To find the sound for the newest iteration of the "Mission: Impossible" franchise, Kraemer went all the way back to the original '60s TV show, he told MTV News.

"I went back to Los Angeles and watched a great many episodes of the original TV show," he said. "I decided it would be interesting to make a score that could have been recorded in 1966 in terms of technology, in terms of instrumentation, which meant no synthesizers. If I wanted to do anything that felt electronic, which I did, I would have to find an acoustic way of creating that."

The inspiration came directly from Tom Cruise, with whom Kraemer had worked when he scored "Jack Reacher" in 2012.

"When I first arrived in London [for "Mission: Impossible - Rogue Nation"], Tom's first note to me when I saw him on the set was that we were going to go retro with the music on this one, and that he wanted a lot of percussion," Kraemer said. "So, that’s sort of been my mantra since I got the gig, you know, always sort of be thinking about the classic sound of Mission Impossible, and percussion in that case."

Kraemer took inspiration from minimalist composers like Philip Glass and Steve Reich.

"There’s a high-tech sequence involving a break-in to an underwater vault and it just felt like it needed something electronic, but I really was determined to do my best not to break this rule that I set for myself and that’s where the inspiration of the more minimalist music really came into play. And once [director/writer] Christopher [McQuarrie] heard it, he really liked it and actually had me expand it to other parts of the story as well, so it’s become a texture that’s woven in the story from beginning to end."

He used instruments in unconventional ways to coax new sounds out of them, like rubbing a superball across a cymbal to make an almost unidentifiable moaning sound. Other rare acoustic instruments were also called into service.

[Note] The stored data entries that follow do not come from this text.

HSE06 predicts that a neutral Cu_{i} center in NiCdRb2F6 (No. 225) (30-atom supercell) (remark: not the ground state) has a calculated largest gap near E_F of 1.347 eV, a calculated electronic gap between occupied and empty levels of 1.217 eV, a total spin moment per cell of 5 μB and a maximum site-projected spin moment of 1.775 μB.

SCAN+rVV10 gives a neutral H_{i} center in AgNa2P (No. 63) (32-atom supercell) a calculated largest gap near E_F of 0.863 eV and a calculated electronic gap between occupied and empty levels of 0.000 eV.

r²SCAN gives Hg substituting for Sb (site 1 of 3) in BiSb3S6 (P21/m) (1 in 12) a calculated largest gap near E_F of 1.166 eV and a calculated electronic gap between occupied and empty levels of 0.000 eV.

B3LYP gives a neutral Ge_{Si} center (3-fold site) in Si6C5Ge (No. 21) (72-atom supercell) a calculated largest gap near E_F of 1.654 eV and a calculated electronic gap between occupied and empty levels of 1.654 eV.

BLYP+D3 predicts that a neutral Cd_{Zn} center in ZnCd3Se2Te2 (No. 25) (32-atom supercell) has a calculated largest gap near E_F of 0.511 eV and a calculated electronic gap between occupied and empty levels of 0.511 eV.

DD-r2SCANH+SOC predicts that Mo2WS6 (No. 8) has a calculated largest gap near E_F of 1.341 eV and a calculated electronic gap between occupied and empty levels of 1.341 eV.

HISS gives a neutral V_{O} center (2-fold site) in rubidium difluoroiodate (No. 29) (24-atom supercell) a calculated largest gap near E_F of 4.856 eV and a calculated electronic gap between occupied and empty levels of 4.856 eV.

TM gives a Se_{O} center (site 3 of 3) in BiY3O3 (No. 2) (1 in every 12 substituted) a calculated largest gap near E_F of 0.210 eV and a calculated electronic gap between occupied and empty levels of 0.210 eV.

mTASK gives a neutral V_{B} center in Al2InBP4 (No. 160) (32-atom supercell) a calculated largest gap near E_F of 0.360 eV and a calculated electronic gap between occupied and empty levels of 0.000 eV.

r2SCAN0 gives Zn2Sn3MgO6 (No. 25) a calculated largest gap near E_F of 2.092 eV and a calculated electronic gap between occupied and empty levels of 2.092 eV.

DD-r2SCANH gives a neutral V_{As} center (next to 4 Ga) in Ga3InP2As2 (No. 25) (32-atom supercell) a calculated largest gap near E_F of 0.413 eV and a calculated electronic gap between occupied and empty levels of 0.000 eV.

LDA gives an Ir_{Mg} center in akimotoite (magnesium metasilicate) (1 in every 14 substituted) (remark: doubtful) a calculated largest gap near E_F of 1.947 eV. Experiment gives undoped MgSiO3 (enstatite, Pbca) a band gap of 8.8 eV (300 K, normal-incidence specular reflectance).

revTPSS predicts that an In_{Ga} center in Al2GaAs2Sb (No. 44) (1 in every 9 substituted) has a calculated largest gap near E_F of 0.994 eV and a calculated electronic gap between occupied and empty levels of 0.994 eV.

vdW-DF3-opt1 predicts that In2AgNaTe4 (No. 82) has a calculated largest gap near E_F of 0.549 eV and a calculated electronic gap between occupied and empty levels of 0.549 eV.

HSE06 predicts that a neutral V_{P} center (next to 4 S) in Tl2LaP2S7 (No. 12) (24-atom supercell) (remark: doubtful) has a calculated largest gap near E_F of 1.074 eV, a total spin moment per cell of 0.000 μB and a maximum site-projected spin moment of 0.000 μB.

HISS predicts that a N_{O} center (site 2 of 3) in MoLa2LiO6 (No. 14) (1 in every 24 substituted) (remark: doubtful: the cell may not be fully relaxed) has a calculated largest gap near E_F of 2.477 eV and a calculated electronic gap between occupied and empty levels of 2.477 eV.

HSE06 predicts that wurtzite indium monophosphide (No. 186) has a calculated largest gap near E_F of 1.564 eV and a calculated electronic gap between occupied and empty levels of 1.564 eV. In the lab, InP (P63mc) shows a band gap of 1.42 eV (nanostructure, 300 K, photoluminescence).

HSE06 gives a neutral Sr vacancy in SrLa2HfO6 (R3) (40-atom cell) a calculated largest gap near E_F of 4.745 eV, a calculated electronic gap between occupied and empty levels of 0.166 eV, a total spin moment per cell of 2 μB and a maximum site-projected spin moment of 0.374 μB.

RS-DDH predicts that a Bi_{Se} center in Ag2BeGeSe4 (No. 82) (1 in every 16 substituted) has a calculated largest gap near E_F of 0.689 eV, a calculated electronic gap between occupied and empty levels of 0.689 eV, a total spin moment per cell of 1 μB and a maximum site-projected spin moment of 0.210 μB.

r2SCAN+rVV10 gives a vanadium substitutional on Sn in orthorhombic dicadmium stannate (1 in every 4 substituted) (remark: doubtful) a calculated largest gap near E_F of 1.063 eV.

WC gives wolframite-type MgMoO4 (P2/c) a calculated largest gap near E_F of 2.567 eV and a calculated electronic gap between occupied and empty levels of 2.567 eV. In the lab, MgMoO4 (C2/m) shows an optical gap of 4.97 eV (the energy at which the edge's Urbach tails converge, from 100 to 500 K, by optical absorption, on a single crystal).

r2SCAN0 predicts that TaLaNaKO5 (No. 129) has a calculated largest gap near E_F of 6.161 eV and a calculated electronic gap between occupied and empty levels of 6.161 eV.

HSE06 gives a Sb_{Ga} center in alpha-copper(I) gallium oxide (Sb doping level: 25%) a calculated largest gap near E_F of 2.023 eV and a calculated electronic gap between occupied and empty levels of 2.023 eV. Experimentally, undoped CuGaO2 (R-3m) has a band gap of 2.55 eV (powder, optical absorption).

PBEsol predicts that a neutral V_{O} center (site 5 of 6) in BiSrNO5 (No. 1) (32-atom supercell) (remark: doubtful) has a calculated largest gap near E_F of 1.289 eV.

HSE06 gives SnAl6In2Sb7 (No. 44) (well-separated dopants) (remark: doubtful: the cells may differ in a second way, such as a distortion that only some of them made, so their differences needn't come from the stated change) a calculated largest gap near E_F of 0.928 eV.

r2SCAN+rVV10 predicts that a Mg_{Hf} center in hafnium triselenide (No. 11) (Mg doping level: 25%) has a calculated largest gap near E_F of 0.427 eV and a calculated electronic gap between occupied and empty levels of 0.427 eV. Measurements on undoped HfSe3 (P21/m) find a band gap of 1.02 eV.

LDA gives I substituting for Cl in Sr2CN2ClBr (Cm) (1 in 6) a calculated largest gap near E_F of 3.728 eV and a calculated electronic gap between occupied and empty levels of 3.728 eV.

DD-RSH-CAM gives LaOH (No. 216) a calculated largest gap near E_F of 5.695 eV and a calculated electronic gap between occupied and empty levels of 5.695 eV.

PBEsol+U predicts that B substituting for Si (site 1 of 2) in CuInSi2O6 (R3) (1 in 8) has a calculated largest gap near E_F of 1.256 eV and a calculated electronic gap between occupied and empty levels of 0.000 eV.

DD-RSH-CAM predicts that a neutral Sn_{Ge} center (site 4 of 4) in SnSi3Ge4 (No. 42) (32-atom supercell) has a calculated largest gap near E_F of 0.813 eV and a calculated electronic gap between occupied and empty levels of 0.813 eV.

HSE06 predicts that V substituting for Te in Na2SiTeO6 (R3) (1 in 4) has a calculated largest gap near E_F of 2.781 eV, a calculated electronic gap between occupied and empty levels of 1.111 eV, a total spin moment per cell of 1 μB and a maximum site-projected spin moment of 0.188 μB.

HSE06 predicts that GaIn6N7 (No. 148) has a calculated largest gap near E_F of 1.240 eV and a calculated electronic gap between occupied and empty levels of 1.240 eV.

"They have a piano at one of the studios in London that has an extra octave on the bottom, and so it goes an octave lower than a normal piano goes," he said. "And the string is so long and so thick that it really doesn’t sound like a note anymore, it sounds like a thunk. So I actually took a towel, a cloth towel, wrapped it around a string and then played the lowest note in a rhythmic, repetitive way and it served as a sort of almost motor sound for the underwater sequence… We sort of strove to find little ways to do it."

Of course, being a composer, it's hard not to think of everything musically, including people you meet. So what instrument would represent Tom Cruise?

"For him as a person, as much as I know him, I would write the melody for him on French horn but I would need an orchestra behind it in support. So he wouldn’t be a French horn solo, but the French horn would be his voice in the tune," Kraemer said. "There is a reason that he is so good at playing sort of stand-up, sort of noble, people that he plays, his characters tend to always do the right thing and to me the French horn is the most sort of noble sounding of the instruments."

"Mission: Impossible - Rogue Nation" is in theaters July 31.